Tsamdro the grazing land. It means more than grass to me.

The Government has moved towards doing away with traditional rights to pasture land. The traditional rights has been interpreted as only grazing rights in the recent years. Likewise the sokshing rights has been interpreted as right to collect dry leaves or pine needles. In the absence of a strong independent  judiciary system, the civil authority of the day reserves the right to interpretation. 

This was not the traditional understanding and practice. Grazing rights came together with protecting water catchment area. This meant some others just cannot start felling trees in the pasture land. Water source is the fundamental requirement of pastureland. Today many water sources are drying up precisely because traditional check and balance has be removed and indiscriminate destruction of water catchment area has devastated catchment vegetation leading to water sources drying up.

In case of sokshing, it is the same situation. Traditionally,  the thram holders looked after the sokshing and ensured healthy growth of trees. There cannot be indiscriminate felling of trees. Even the sokshing thram holder required permission to fell trees for self house  constructions or repairs. If sokshing right is removed then surely the natural forest will gradually get destroyed.
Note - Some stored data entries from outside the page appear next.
Relaxed structures from a DFT study of these cases:
- a 2-atom Ta cluster on Cu(111)
- a single Ta adatom on Cu(111)
- a 3-atom Ta cluster on Cu(111)
- a 4-atom Ta cluster on Cu(111)
- a 5-atom Ta cluster on Cu(111)
- a 6-atom Ta cluster on Cu(111)

They can include metastable forms and reference structures, such as a clean host or a free molecule. Learned potentials proposed many of the starting structures, and made any amorphous part.

A slab (Cu64Ta4, net moment 0.4 μB), relaxed in r2SCAN+rVV10 with the first 32 atoms held:
68
Lattice="10.0709 0 0 5.0354 8.7217 0 0 0 24.7" pbc="T T F"
Cu 1.259 0.727 2
Cu 3.777 0.727 2
Cu 6.294 0.727 2
Cu 8.812 0.727 2
Cu 2.518 2.907 2
Cu 5.035 2.907 2
Cu 7.553 2.907 2
Cu 10.071 2.907 2
Cu 3.777 5.088 2
Cu 6.294 5.088 2
Cu 8.812 5.088 2
Cu 11.33 5.088 2
Cu 5.035 7.268 2
Cu 7.553 7.268 2
Cu 10.071 7.268 2
Cu 12.589 7.268 2
Cu 2.518 1.454 4.056
Cu 5.035 1.454 4.056
Cu 7.553 1.454 4.056
Cu 10.071 1.454 4.056
Cu 3.777 3.634 4.056
Cu 6.294 3.634 4.056
Cu 8.812 3.634 4.056
Cu 11.33 3.634 4.056
Cu 5.035 5.814 4.056
Cu 7.553 5.814 4.056
Cu 10.071 5.814 4.056
Cu 12.589 5.814 4.056
Cu 6.294 7.995 4.056
Cu 8.812 7.995 4.056
Cu 11.33 7.995 4.056
Cu 13.848 7.995 4.056
Cu 2.514 0.002 6.085
Cu 3.777 2.201 6.073
Cu 6.298 2.173 6.065
Cu 8.826 2.166 6.095
Cu 11.336 2.197 6.075
Cu 2.523 4.353 6.126
Cu 5.043 4.377 6.093
Cu 7.551 4.384 6.081
Cu 10.072 4.365 6.113
Cu 3.778 6.53 6.128
Cu 8.802 6.548 6.095
Cu 11.334 6.538 6.103
Cu 6.304 6.553 6.131
Cu 10.074 8.706 6.052
Cu 12.601 8.705 6.083
Cu 15.084 8.714 6.085
Cu 3.826 0.762 8.044
Cu 6.324 0.665 8.065
Cu 1.172 0.754 8.058
Cu 5.085 2.964 8.1
Cu 7.598 2.957 8.064
Cu 8.819 5.098 8.144
Cu 10.07 7.228 8.141
Cu 8.776 0.744 8.208
Cu 2.483 2.878 8.214
Cu 10.065 2.921 8.154
Cu 3.771 5.06 8.191
Cu 6.318 5.114 8.181
Cu 11.335 5.079 8.162
Cu 12.589 7.241 8.178
Cu 5.036 7.275 8.164
Cu 7.578 7.291 8.241
Ta 2.514 0.381 10.156
Ta 6.422 2.041 10.159
Ta 3.938 2.457 10.408
Ta 10.034 8.709 10.38

A slab (Cu64Ta4), relaxed in r2SCAN+rVV10 with the first 32 atoms held:
68
Lattice="10.0709 0 0 5.0354 8.7217 0 0 0 24.7" pbc="T T F"
Cu 1.259 0.727 2
Cu 3.777 0.727 2
Cu 6.294 0.727 2
Cu 8.812 0.727 2
Cu 2.518 2.907 2
Cu 5.035 2.907 2
Cu 7.553 2.907 2
Cu 10.071 2.907 2
Cu 3.777 5.088 2
Cu 6.294 5.088 2
Cu 8.812 5.088 2
Cu 11.33 5.088 2
Cu 5.035 7.268 2
Cu 7.553 7.268 2
Cu 10.071 7.268 2
Cu 12.589 7.268 2
Cu 2.518 1.454 4.056
Cu 5.035 1.454 4.056
Cu 7.553 1.454 4.056
Cu 10.071 1.454 4.056
Cu 3.777 3.634 4.056
Cu 6.294 3.634 4.056
Cu 8.812 3.634 4.056
Cu 11.33 3.634 4.056
Cu 5.035 5.814 4.056
Cu 7.553 5.814 4.056
Cu 10.071 5.814 4.056
Cu 12.589 5.814 4.056
Cu 6.294 7.995 4.056
Cu 8.812 7.995 4.056
Cu 11.33 7.995 4.056
Cu 13.848 7.995 4.056
Cu 3.825 2.166 6.046
Cu 8.804 6.59 6.045
Cu 12.553 8.69 6.045
Cu 2.51 0.029 6.136
Cu 5.037 0.001 6.119
Cu 1.26 2.167 6.067
Cu 6.325 2.176 6.136
Cu 8.801 2.189 6.067
Cu 7.532 4.335 6.081
Cu 5.029 4.361 6.116
Cu 10.086 4.369 6.067
Cu 12.579 4.395 6.081
Cu 3.782 6.55 6.116
Cu 6.301 6.536 6.115
Cu 11.312 6.52 6.135
Cu 5.072 8.716 6.082
Cu 2.634 2.907 7.95
Cu 8.755 0.63 7.95
Cu 10.073 2.908 8.031
Cu 8.758 5.188 7.951
Cu 3.786 0.744 8.171
Cu 6.306 0.713 8.17
Cu 5.087 2.904 8.158
Cu 3.776 5.086 8.17
Cu 6.3 5.087 8.169
Cu 12.563 7.228 8.157
Cu 5.037 7.273 8.17
Cu 7.534 7.314 8.157
Cu 10.055 7.267 8.17
Cu 1.239 0.772 8.349
Cu 7.604 2.906 8.349
Cu 11.305 5.047 8.348
Ta 9.309 1.571 10.187
Ta 11.614 2.913 10.187
Ta 9.299 4.239 10.188
Ta 10.074 2.908 12.244

A slab (Cu64Ta4), relaxed in RPBE with the first 32 atoms held:
68
Lattice="10.3891 0 0 5.1946 8.9972 0 0 0 25.4805" pbc="T T F"
Cu 1.299 0.75 2.063
Cu 3.896 0.75 2.063
Cu 6.493 0.75 2.063
Cu 9.091 0.75 2.063
Cu 2.598 2.999 2.063
Cu 5.194 2.999 2.063
Cu 7.792 2.999 2.063
Cu 10.389 2.999 2.063
Cu 3.896 5.249 2.063
Cu 6.493 5.249 2.063
Cu 9.091 5.249 2.063
Cu 11.688 5.249 2.063
Cu 5.194 7.498 2.063
Cu 7.792 7.498 2.063
Cu 10.389 7.498 2.063
Cu 12.987 7.498 2.063
Cu 2.598 1.5 4.184
Cu 5.194 1.5 4.184
Cu 7.792 1.5 4.184
Cu 10.389 1.5 4.184
Cu 3.896 3.749 4.184
Cu 6.493 3.749 4.184
Cu 9.091 3.749 4.184
Cu 11.688 3.749 4.184
Cu 5.194 5.998 4.184
Cu 7.792 5.998 4.184
Cu 10.389 5.998 4.184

My family has a traditional grazing land. It's a beautiful highland on the ridges of hills that separate the Valleys of Haa and Paro. We are under pressure from powerful forces who wants to turn it into tourist camps.

My beloved mother died there in the cowshed herding the cows. The land means more than just grass to my family. 
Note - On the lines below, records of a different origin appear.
Pd -0.017 7.703 0.014
I -5.018 5.725 1.238
I -5.144 9.767 1.378
Rb -8.183 7.697 1.679
Rb -1.781 3.729 1.879
Rb -1.931 11.628 1.854
I -1.569 7.765 2.206
I -6.104 7.885 4.959
Hg -3.971 6.815 6.232

One interstitial Cu atom (CuHg8I32Pd4Rb8, charge +1), relaxed in r2SCAN+rVV10:
53
Lattice="-3.4976 7.6956 10.2591 3.4976 7.6956 -10.2591 -9.1869 0 -10.4698" pbc="T T T"
Pd -5.683 7.708 -20.671
Hg -5.559 8.258 -16.425
I -3.024 7.675 -15.551
I -7.002 7.735 -13.612
Rb -7.333 3.783 -12.282
Rb -7.335 11.542 -12.31
Rb -0.952 7.748 -12.103
I -4.122 5.699 -11.778
I -4.152 9.668 -11.723
Pd -9.128 7.684 -10.535
Pd -2.871 11.544 -10.373
I -7.827 9.53 -9.169
I -7.818 13.507 -9.151
I -7.853 1.847 -9.073
I -7.868 5.827 -9.138
I -1.513 5.7 -9.049
I -1.641 9.734 -8.921
Rb -4.68 7.642 -8.574
I -4.971 3.841 -7.281
I -5.036 11.688 -7.347
I 1.318 7.748 -7.237
Hg -8.832 7.611 -6.608
Cu -7.104 13.211 -6.592
Hg -2.52 3.968 -6.261
Hg -2.582 11.939 -6.214
I -8.874 11.626 -5.458
I -8.972 3.742 -5.391
I -2.724 7.589 -5.259
I -6.527 7.686 -5.261
I -0.091 3.899 -5.18
I -0.128 11.651 -5.162
Hg -0.319 7.585 -4.114
Hg -6.673 3.958 -3.982
Hg -6.705 11.513 -3.807
I -10.476 7.687 -3.341
I -4.122 3.808 -3.175
I -4.077 11.515 -3.231
Rb -4.418 7.675 -1.902
I -7.629 5.679 -1.553
I -7.602 9.681 -1.504
I -1.268 1.832 -1.364
I -1.225 5.84 -1.434
I -1.248 9.523 -1.428
I -1.255 13.551 -1.329
Pd -6.315 11.546 -0.126
I -5.051 5.708 1.197
I -4.99 9.716 1.216
Rb -8.126 7.787 1.608
Rb -1.888 3.85 1.701
Rb -1.823 11.502 1.718
I -2.174 7.681 3.02
I -6.177 7.592 5.015
Hg -3.782 7.507 6.21

One interstitial Cu atom (CuHg8I32Pd4Rb8, charge +3), relaxed in r2SCAN+rVV10:

Sb 0.71 0.996 14.767
Ta 6.402 0.983 14.803
Sr 9.165 2.845 14.82
O 0.401 2.945 14.814
Mg 0.729 4.988 14.763
Mg 6.38 4.986 14.771
Sb 6.388 8.961 14.779
Sr 9.141 10.841 14.82
O 0.42 10.902 14.812
Mg 6.4 12.954 14.799
Sr 9.081 6.924 14.859
O 1.15 7.016 14.87
Sr 9.129 14.871 14.862
O 1.169 14.992 14.866
O 6.331 7.019 15.122
O 6.328 14.993 15.121
O 2.392 0.953 8.039
O 8.186 1.057 8.09
O 4.501 5.031 8.097
O 10.072 5.072 8.14
O 2.414 8.925 8.074
O 8.147 9.028 8.055
O 10.06 13.007 8.132
O 4.516 13.064 8.11
O 0.562 2.941 8.842
Sr 3.655 11.062 8.843
Sr 3.604 3.051 8.915
O 0.583 10.887 8.86
La 9.332 3.142 8.961
Sr 3.489 6.833 9.036
La 9.334 11.051 9.011
O 6.26 2.898 9.055
Mg 6.123 4.995 9.108
La 9.315 6.96 9.109
O 6.276 10.9 9.057
Mg 6.144 13.018 9.114
Sr 3.483 14.864 9.068
La 9.31 14.884 9.058
Sb 0.909 1.038 9.212
Ta 6.624 1.022 9.19
Mg 0.599 4.964 9.196
O 0.652 7.048 9.226
Ta 0.986 9.015 9.237
Sb 6.574 8.979 9.166
Mg 0.585 12.907 9.174
O 0.651 15.006 9.217
O 6.782 14.975 9.212
O 6.756 7 9.253
O 10.372 1.113 10.06
O 4.846 8.771 10.067
O 10.341 9.078 10.061
O 4.899 0.763 10.161
O 7.982 4.659 10.327
O 2.373 4.813 10.337
O 8.019 12.638 10.344
O 2.386 12.779 10.333
O 7.555 1.2 10.805
O 10.737 4.794 10.797
O 1.891 9.164 10.834
O 10.769 12.758 10.803
O 1.848 1.162 10.858
O 5.242 5.156 10.933
O 7.497 9.174 10.856
O 5.259 13.14 10.938
O 4.673 1.185 15.775
O 2.436 4.767 15.828
O 4.679 9.181 15.771
O 10.418 0.754 15.889
O 8.048 4.813 15.878
O 10.445 8.72 15.899
O 2.379 12.744 15.87
O 8.086 12.803 15.857
O 7.575 1.268 16.327
O 7.593 9.245 16.319
O 1.862 1.187 16.424
O 1.878 9.131 16.453
O 5.12 4.824 16.626
O 10.857 5.114 16.641
O 5.072 12.79 16.572
O 10.823 13.093 16.643
O 3.426 6.925 17.329
O 3.407 14.902 17.355
Ta 8.946 4.949 17.496
Sb 3.366 4.955 17.498
La 0.699 7.098 17.526
Mg 9.361 8.943 17.547
Ta 3.302 12.924 17.474
Sb 9.029 12.932 17.521
Mg 3.764 0.989 17.566
Mg 9.383 1.011 17.564
La 0.674 2.978 17.601
O 9.097 6.909 17.611
Mg 3.774 9.01 17.584
O 9.479 11.013 17.649
O 9.119 14.913 17.615
La 0.711 15.117 17.58
O 9.461 3.062 17.656
Sr 6.351 7.01 17.744
La 0.685 10.868 17.665
Sr 6.387 14.924 17.732
O 3.446 3.035 17.816
Sr 6.276 10.86 17.85
O 3.415 11.028 17.828
Sr 6.223 2.842 17.932
O 11.189 1.01 18.544
O 11.168 8.94 18.538
O 5.378 0.839 18.603
O 1.778 5.088 18.587
O 5.397 8.88 18.602
O 1.728 13.061 18.559
O 7.528 4.871 18.672
O 7.568 12.848 18.718

A (110) slab (12 La, 12 Mg, 72 O, 6 Sb, 12 Sr and 6 Ta atoms), relaxed in r2SCAN with the first 50 atoms held:
120
Lattice="9.7724 0 0 -3.2773 10.7954 0 0 0 29.9219" pbc="T T F"
La -2.462 10.242 12.218
O 3.653 7.49 12.287
O 0.216 1.831 12.371
Sr -0.804 5.023 12.45
O -1.336 7.735 12.476
O 2.264 9.978 12.48
O 3.849 4.656 12.631
O 4.961 2.121 12.675
Ta 5.724 3.887 12.993
Sb 4.045 9.326 12.965
O 6.279 5.805 13.244
O 7.491 3.186 13.345
O 2.842 0.213 13.439
La 2.427 2.862 13.426
O 5.882 8.686 13.449
O 1.534 5.944 13.641
O 7.832 0.271 13.743
Sr 0.773 8.389 13.699
Mg 8.948 1.955 14.162
Mg 7.319 7.345 14.167
La 4.068 6.278 14.641
O 0.41 3.559 14.706
O 3.463 8.697 14.772
Sr 5.722 1.065 14.881
O 5.183 3.828 14.881
O -0.996 6.059 14.894
O 0.613 0.707 15.032
O -1.571 8.978 15.082
Ta 0.771 5.427 15.359
Sb -0.827 10.781 15.383
O 3.032 1.881 15.642
O 0.954 10.053 15.744
O 6.085 7.103 15.843
O 2.646 4.756 15.88
La 5.68 9.699 15.861
O 8.066 2.03 16.033
Sr 7.299 4.428 16.125
O 1.312 7.136 16.162
Mg 4.095 3.423 16.589
Mg 2.4 8.843 16.576
La 0.815 2.397 17.029
O 3.653 10.441 17.098
O 0.216 4.781 17.182
O 5.541 2.133 17.291
Sr -0.804 7.973 17.261
O -1.336 10.686 17.287
O 3.849 7.606 17.442
O 4.961 5.071 17.486
Sb 7.322 1.481 17.776
Ta 5.724 6.838 17.804
O 1.619 10.17 7.849
O 3.881 1.654 8.073
Sb 4.256 6.526 8.064
Ta 5.838 0.968 8.425
O 6.221 2.839 8.527
O 7.538 0.225 8.577
La -0.58 10.602 8.695
O 5.766 5.616 8.814
O -0.156 8.092 8.753
O 1.639 3.189 8.915
Sr 0.703 5.448 9.09
O 4.587 8.132 9.081
Mg 7.189 4.314 9.449
Mg 5.593 9.852 9.449
O 3.139 5.807 9.569
La 3.981 3.35 9.742
O 0.48 0.582 9.832
O -0.95 3.249 10.104
Sr 2.384 8.88 10.077
O 5.328 0.771 10.206
O -1.566 6.003 10.241
O 7.136 8.639 10.233
Ta 0.773 2.449 10.434
Sb -0.828 7.833 10.554
O -0.199 9.741 10.892
O 2.675 1.789 11.023
La 5.763 6.793 11.044
O 6.069 4.149 11.07
O 0.929 7.067 11.053
O 4.809 9.911 11.259
Sr 7.402 1.534 11.373
O 1.346 4.165 11.386
Mg 4.108 0.485 11.836
Mg 2.386 5.876 11.803
O 6.29 8.76 18.055
O 9.138 0.814 18.239
La 2.418 5.776 18.218
O 7.492 6.176 18.219
O 2.856 3.262 18.275
Sr 4.043 0.545 18.459
O 1.6 8.951 18.561
O 7.809 3.18 18.653
Mg -0.828 4.901 18.928
Mg -2.452 10.299 18.953
La 4.143 9.265 19.402
O 6.667 0.737 19.538
O 0.516 6.565 19.483
O 1.826 1.146 19.666
O 0.626 3.666 19.664
O 5.126 6.891 19.696
O -0.94 9.085 19.742
Sb 2.415 2.953 20.211
Ta 0.861 8.445 20.346
Sr 6.054 4.065 20.462
O 2.861 4.874 20.644
La 8.954 1.821 20.67
O 4.188 2.299 20.652
O 6.214 10.227 20.738
O 2.702 7.836 20.83
O -1.449 5.011 20.879
Sr 7.379 7.329 20.885
O 1.18 10.22 21.126
Mg 5.575 1.042 21.189
Mg 3.944 6.411 21.21
La 0.542 5.329 21.629
Sr 2.135 0.009 21.727
O 7.035 2.145 21.793
O 1.435 2.567 21.909
O -0.039 7.61 21.886
O 5.62 6.018 22.001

It  is precious not just for grazing but for the sacrifice the ancestors made to keep it. Even in modern times during the early 1940s, whilst many families from my village Wangcha sold their grazing rights to the family of  Prime Minister Jigme Dorji, my grandfather kept his. The then Haa Drung remarked, " Ap Fuchu, I am told you have no yaks so why not sell ". My grandpa Fuchu humbly  submitted, " I have children Dasho ". The great far sighted personality who later became the Prime Minister of Bhutan immediately understood what need not have been said in words. My family was going nowhere and we will always have descendants and no present generation can do away with the source of future family sustainence. 

Today,  I am faced with the same dilemma. The Dzongkhag Administration in Haa has called upon my family along with others to accept Government compensation of the grazing lands and if we want to use it, then lease the same. I want to thank the Royal Government for granting my family the priority in leasing what was ours for so many centuries. I fully respect the demands of changing Times and Laws of the Land. I am humbly and dutifully prepared to be a lessor from the position of thram holder.
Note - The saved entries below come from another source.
Ga 0.692 4.901 3.881
Ga 7.496 7.69 3.883
O 10.337 11.326 3.992
O 3.983 3.086 4.075
O 1.405 8.89 4.136
O 0.765 3.141 4.434
O 6.912 4.064 4.436
O 11.946 8.509 4.44
O 11.865 1.019 4.532
Ga 5.762 2.653 4.462
O 8.102 0.176 4.737
O 3.501 7.19 4.808
O 4.129 10.576 4.804
In 6.421 10.713 4.803
O 10.985 3.691 4.928
Zn 12.121 6.633 4.915
O 9.012 8.138 4.851
Zn 10.36 9.561 4.861
O 2.848 0.331 5.02
O 0.157 11.867 4.978
O 6.545 6.728 5.216
In 2.481 2.306 5.251
Ga 9.405 12.299 5.26
Zn 12.485 2.641 5.533
O 0.695 5.831 5.51
Zn 1.759 7.561 5.603
Ga 12.328 13.076 5.734
O 8.27 10.977 5.808
Ga 7.189 5.091 5.934
O 5.576 12.382 5.858
O 8.974 5.414 5.952
Zn 1.654 12.597 6.057
Ga 6.839 0.316 6.238
O 5.944 1.955 6.208
In 4.926 7.646 6.279
Ga 9.369 7.138 6.366
O 6.14 9.444 6.507
O 10.734 12.634 6.519
Zn 10.619 4.506 6.617
O 11.182 6.706 6.636
O 0.265 0.596 6.792
O 10.351 9.499 6.977
In 4.3 10.796 6.963
Zn 0.863 4.544 7.059
O 2.03 2.856 7.161
O 0.843 8.232 7.16
O 12.514 3.506 7.307
O 3.585 8.793 7.446
In 8.081 9.695 7.429
O 2.384 11.532 7.379
O 7.008 4.374 7.647
In 12.109 8.364 7.602
O 8.306 7.667 7.785
Zn 11.033 11.19 7.764
O 7.773 13.322 7.787
O 5.142 6.339 7.899
Zn 1.318 10.094 7.972
Ga 1.121 1.548 8.145
O 10.075 3.763 8.326
O 12.702 10.324 8.316
H 2.434 12.821 8.442
In 5.809 2.634 8.495
O 1.708 5.278 8.639
O 2.372 0.388 8.864
Ga 8.427 4.187 8.931
O 4.895 10.889 8.93
Ga 11.781 3.067 9.018
In 6.821 6.76 8.995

I have asked my family in Haa not to accept the compensation but to take on lease the grazing land and pay for it. It would be an unforgivable sin to sell even to the Government  what my ancestors so preciously held on. I am unable to accept a price for my mother's spirit and the sacrifice of my ancestors. Something tears up  within me when I think of parting with the land that I have walked over so many times and know it like the palm of my hand  But if it is taken away by a Government degree,  I am sure my law abiding ancestors, too, would  understand my position. Its like death taking away your heart beloved. One must come to terms with reality of life and living. I suppose that  there cannot be shame or breach of ancestral trust in  surrendering  what I cannot keep by law. And I am willingly to take on lease the very same grazing land if granted the choice.

The younger generations of my family may never fully comprehend my ways and my beliefs. At times even my ancestors did not understand me when I was a growing up youngster. I have gone through so many weathers of life and living.  And I survived because I never ever compromised my faith and love for my family and my nation. I do not expect others to be swayed by my thoughts but let me remain true to Bhutan and my family in my own ways. 

I will always be a true Bhutanese national through and through but as a responsible citizen and subject of the Wangchuck Dynasty, I will voice out my trepidations in the hope that we become a better nation and better Bhutanese.